TEXT>
*** Begin section ***

As shown in FIG. 4 , each semi-module (100) is configured to be coupled with an identical semi-module (100) and symmetrically superimposed so that the respective smaller bases (12) of the pillars (10) are counterposed and joined together.
The whole module (200) obtained by joining two semi-modules (100) will therefore have a substantially parallelepiped shape, for example cubic, comprising two opposite plane bases (201, 202), made up of said base portions (101) of the two semi-modules (100) and spaced apart by pillars (203), each in turn made up by the coupling of two pillars (10) of said semi-modules (100).
In a possible alternative embodiment represented in FIGS. 1 to 4 , a main hole (102), preferably central for example, is made on said base portion (101) of said semi-module (100). Said main hole (102) is not necessarily present on all the semi-modules (100).
Said main hole (102) is configured and sized to be coupled with the duct of an inspection shaft.

*** End section ***

EXERCISE DETAILS>
List each distinct three-digit reference number in the text on semi-modules above, in ascending order, with the part it labels.

DATASET EXTRACT>
*** Begin section ***

Calculated properties

PBE+D3(BJ) run on BiTeI, Si substituting for Bi in a sheet, under +0.75% of biaxial strain in its plane, 14.3% Si finished: total spin magnetic moment of the cell = 1 μB, highest spin moment of any atom = 0.344 μB
DFT-PBEsol run on ordered Sc0.5Al0.5N in P4/mmm, neutral scandium vacancy, calculated in a cell of 64 atoms (remark: doubtful: the moment doesn't fit the electron count, so bands are partly filled on this k-mesh) finished: total spin magnetic moment of the cell = 0.618 μB, highest spin moment of any atom = 0.200 μB
DFT (r2SCAN) run on WO3 in Pm-3m, neutral O interstitial, 32-atom cell finished: total spin magnetic moment of the cell = 2 μB, highest spin moment of any atom = 1.627 μB
PW91 run on CsInO2 in P63/mmc, neutral In vacancy, 32-atom cell finished: total spin magnetic moment of the cell = 3 μB, highest spin moment of any atom = 0.493 μB
DFT (r2SCAN) run on GeSi3O8 in C2, Sb substituting for Si (site 1 of 2), 1 in 12 finished: total spin magnetic moment of the cell = 1 μB, highest spin moment of any atom = 0.203 μB
DFT-PBE run on Cu2O in Pn-3m, neutral O interstitial, 24-atom cell (remark: doubtful: the moment doesn't fit the electron count, so bands are partly filled on this k-mesh) finished: total spin magnetic moment of the cell = 1.741 μB, highest spin moment of any atom = 0.269 μB
DFT-PBEsol run on ordered GaP0.75As0.25 in R3m, germanium on the phosphorus site (site 1 of 3), substituted fraction x = 1/12 (remark: doubtful) finished: total spin magnetic moment of the cell = 0.428 μB, highest spin moment of any atom = 0.063 μB
DFT-PBE run on nickelous oxide in R-3m, neutral lithium at an interstitial site, calculated in a cell of 28 atoms (remark: doubtful: the moment doesn't fit the electron count, so bands are partly filled on this k-mesh) finished: total spin magnetic moment of the cell = 0.794 μB, highest spin moment of any atom = 1.341 μB
DFT-PBE run on zinc-blende AlAs in F-43m, Cd substituting for Al, 1 in 27 (remark: doubtful) finished: total spin magnetic moment of the cell = 0.213 μB, highest spin moment of any atom = 0.014 μB
PBE+D3 run on gallium monoarsenide, neutral arsenic vacancy, calculated in a cell of 32 atoms (remark: doubtful) finished: total spin magnetic moment of the cell = 0.000 μB, highest spin moment of any atom = 0.000 μB
DFT (LDA) run on Cu7NaO4 in C2/m, chlorine on the oxygen site (4-fold site), substituted fraction x = 1/8 (remark: doubtful) finished: total spin magnetic moment of the cell = 0.000 μB, highest spin moment of any atom = 0.000 μB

*** End section ***

ANSWER TO THIS PROBLEM>
100: semi-module
101: base portion
102: main hole
200: whole module
201: one plane base of the whole module
202: the opposite plane base
203: pillars of the whole module